Each Unit consists of one common share of the Company (a "Common Share") and one common share purchase warrant (a "Warrant"). Each Warrant entitles the holder thereof to acquire one Common Share at a price of $3.50 for a period of 24 months from the closing of the Offering.
The net proceeds of offering will be used to fund further investments by the Company pursuant to its investment mandate, including the Company's acquisition of Coinstream Mining Corp.
The Offering was led by Canaccord Genuity Corp. with a syndicate of underwriters including Clarus Securities Inc., Eight Capital and Haywood Securities Inc. In consideration for their services, the underwriters received a cash commission of 7% of the gross proceeds from the Offering and non-transferable compensation options equal to 7% of the number of Units issued pursuant to the Offering. Each Compensation Option is exercisable for one year from the closing date of the Offering to acquire Units consisting of one Common Share and one Warrant at a price of $2.55 per Unit, with the Warrants being exercisable for a period of one year from the closing date at a price of $3.50 per Common Share.
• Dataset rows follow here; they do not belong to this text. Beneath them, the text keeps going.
DFT results

Calculations on stannite-type Cu₂ZnGeSe₄ ((001) plane strained biaxially by +1%) with DFT (LDA) yield a ΔE vs. the undeformed cell of 1.021 meV/atom and a ⟨σ_∥⟩ (tension positive) of 0.817 GPa.
Calculations on ordered Sn₀.₂₅Si₀.₇₅ in No. 156 (+1.6% [11-20] uniaxial strain, lateral dimensions fixed) with MS2 (remark: doubtful: it includes the strain energy of another functional's geometry) yield a ΔE vs. the undeformed cell of -0.604 meV/atom.
With EAM (force field), we obtain for Fe₅Co₃Ni₂ in No. 65 ((001) plane strained biaxially by +1%) a ΔE vs. the undeformed cell of 0.499 meV/atom and a ⟨σ_∥⟩ (tension positive) of 0.654 GPa.
With DFT (PBEsol), we obtain for WMo2Si6 in C222 (+1% biaxial strain in the (010) plane) a ΔE vs. the undeformed cell of 4.153 meV/atom and a ⟨σ_∥⟩ (tension positive) of 5.058 GPa.
Calculations on BN in No. 187 (+3% biaxial strain parallel to (0001), zero out-of-plane strain) with DFT (LDA) yield a ΔE vs. the undeformed cell of 50.68 meV/atom and a ⟨σ_∥⟩ (tension positive) of 29.03 GPa.
With SCAN, we obtain for t-HfO₂ ((001) plane strained biaxially by -1%) a ΔE vs. the undeformed cell of 4.973 meV/atom and a ⟨σ_∥⟩ (tension positive) of -6.638 GPa.
Calculations on ordered GaTe₀.₅Se₀.₅ in No. 164 (uniaxial strain ε = -3.6% along [0001]) with MACE-MPA-0+D3(BJ) (machine-learned potential) yield a ΔE vs. the undeformed cell of 4.894 meV/atom and a uniaxial stress (tension positive) of -1.492 GPa.
Calculations on Cd3S2Se in P3m1 (-1.5% biaxial strain in the (0001) plane) with Stillinger-Weber (force field) yield a ΔE vs. the undeformed cell of 4.781 meV/atom and a ⟨σ_∥⟩ (tension positive) of -2.027 GPa.
Calculations on Co₂Ni₂Cu in No. 166 ((0001) plane strained biaxially by -3%) with EAM (force field) yield a ΔE vs. the undeformed cell of 25.63 meV/atom and a ⟨σ_∥⟩ (tension positive) of -13.19 GPa.
With PBE+D3(BJ), we obtain for wurtzite AlN in No. 186 ((0001) plane strained biaxially by -0.75%) a ΔE vs. the undeformed cell of 1.698 meV/atom and a ⟨σ_∥⟩ (tension positive) of -3.542 GPa.
Calculations on BaNiF₄ in No. 36 (uniaxial strain ε = -0.75% along [100]) with PET-OMat-S (machine-learned potential) yield a ΔE vs. the undeformed cell of 0.218 meV/atom and a uniaxial stress (tension positive) of -0.634 GPa.
Calculations on GePb5C5Sn in Cm (+3% biaxial strain in the (001) plane) with PET-OMAD-S (machine-learned potential) yield a ΔE vs. the undeformed cell of 18.29 meV/atom and a ⟨σ_∥⟩ (tension positive) of 4.790 GPa.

{"formula": "Pd3Ni3GeSi5", "sg": "P4mm", "xc": "SOGGA", "density of states within about 0.4 eV of the Fermi level [states/eV per atom]": 0.311}
{"formula": "Bi2Se3", "sg": "P-1", "case": "neutral Bi vacancy (site 2 of 2), 30-atom cell", "xc": "HSE06", "theoretical gap between filled and empty levels [eV]": 0.000}
{"formula": "tetragonal ZrRu₂Si₂", "sg": "I4/mmm, No. 139", "xc": "AM05", "remark": "doubtful: it includes the strain energy of another functional's geometry", "energy of formation [eV/atom]": -0.82}
{"formula": "cubic TiVMoPt", "sg": "F4̄3m, No. 216", "case": "(110) surface plane, 6.5 Å thick film", "xc": "MS0", "remark": "doubtful: it includes the strain energy of another functional's geometry", "surface energy [J/m2]": 2.57}
{"formula": "Nb", "case": "substitutional Zn dopant, site fraction 1/32", "xc": "r2SCAN", "density of states within about 0.4 eV of the Fermi level [states/eV per atom]": 1.292}
{"formula": "wurtzite-derived MgGeN₂", "case": "In substituting for Ge, site fraction 1/8", "xc": "HSE06", "theoretical widest gap near the Fermi level [eV]": 2.912, "theoretical gap between filled and empty levels [eV]": 0.630, "net spin moment of the cell [μB]": 1, "largest spin moment on one atom [μB]": 0.439, "measured": "MgGeN2 (Pna21): band gap 4.28 eV (film, optical transmittance)"}
{"formula": "Heusler Co₂FeGe", "sg": "Fm3̄m, No. 225", "xc": "PBEsol", "lattice constant a [Å]": 5.647, "density [g/cm³]": 9.086, "mean distance to the nearest neighbour [Å]": 2.445, "mean distance from Ge to its 8 nearest neighbours [Å]": 2.445, "measured": "a = 5.743 Å"}
{"formula": "Ag2MnSnBr6", "sg": "R-3", "xc": "PBEsol+DMFT", "largest lasting moment of a d shell in the paramagnet [μB]": 4.839, "largest instantaneous moment of a d shell [μB]": 4.855}
{"formula": "chalcopyrite CuBSe2", "sg": "I-42d", "case": "Ir substituting for Cu, 1 in 8", "xc": "PBEsol", "substitution energy [eV]": 2.51}
{"formula": "cubic V₇Ni", "sg": "Im3̄m, No. 229", "case": "Co substituting for Ni, site fraction 1/4", "xc": "rev-vdW-DF2", "density of states within about 0.4 eV of the Fermi level [states/eV per atom]": 1.373}
{"formula": "cubic ScHfIrCo", "sg": "F4̄3m, No. 216", "case": "neutral Ir on the Hf site, supercell of 32 atoms", "xc": "r2SCAN", "density of states within about 0.4 eV of the Fermi level [states/eV per atom]": 0.407, "spin polarisation near the Fermi level [%]": 29.90, "net spin moment of the cell [μB]": 9.282, "largest spin moment on one atom [μB]": 1.590}
{"formula": "tetragonal TiNbMo₆", "sg": "P4/mmm, No. 123", "xc": "PBEsol", "volume [Å³/atom]": 15.5}
{"formula": "monoclinic Fe₃Co₂PtNi₆", "sg": "Pm, No. 6", "xc": "EAM (force field)", "remark": "doubtful: it relaxed to a cell whose proportions differ from the given one's by over 8%", "volume [Å³/atom]": 11.2}
{"formula": "monoclinic Mo₂Re₂S₅Te₃", "sg": "Pm, No. 6", "xc": "HSE06+D3(BJ)", "volume [Å³/atom]": 18.7}
{"formula": "rhombohedral Mg₄Ta₃TiN₈", "sg": "R3̄m, No. 166", "case": "neutral Ta vacancy, 32-atom cell, chemical potentials of the pure elements", "xc": "PET-MAD-S 1.6 (machine-learned potential)", "defect formation energy [eV]": 4.12}
{"formula": "orthorhombic InGaAl₃Sb₅", "sg": "Imm2, No. 44", "case": "(010) surface plane, 6.6 Å thick film", "xc": "HSE06", "theoretical smallest direct gap [eV]": 0.925}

All Common Shares and Warrants issuable upon the closing of the Offering will be subject to a statutory hold period lasting four months and one day following from the closing date of the Offering.
Shidan Gouran, President of Global Blockchain noted, "We are very pleased to have brought in some strong and supportive new shareholders via this offering. We look forward to executing on our investment mandate and accretively building value for our investors in 2018 and beyond, as BLOC's team of experts navigates our exciting and dynamic area of focus."
The securities offered have not been, and will not be, registered under the U.S. Securities Act of 1933, as amended (the "U.S. Securities Act") or any U.S. state securities laws, and were not offered or sold in the United States or to, or for the account or benefit of, United States persons absent registration or any applicable exemption from the registration requirements of the U.S. Securities Act and applicable U.S. state securities laws. This news release shall not constitute an offer to sell or the solicitation of an offer to buy securities in the United States, nor shall there be any sale of these securities in any jurisdiction in which such offer, solicitation or sale would be unlawful.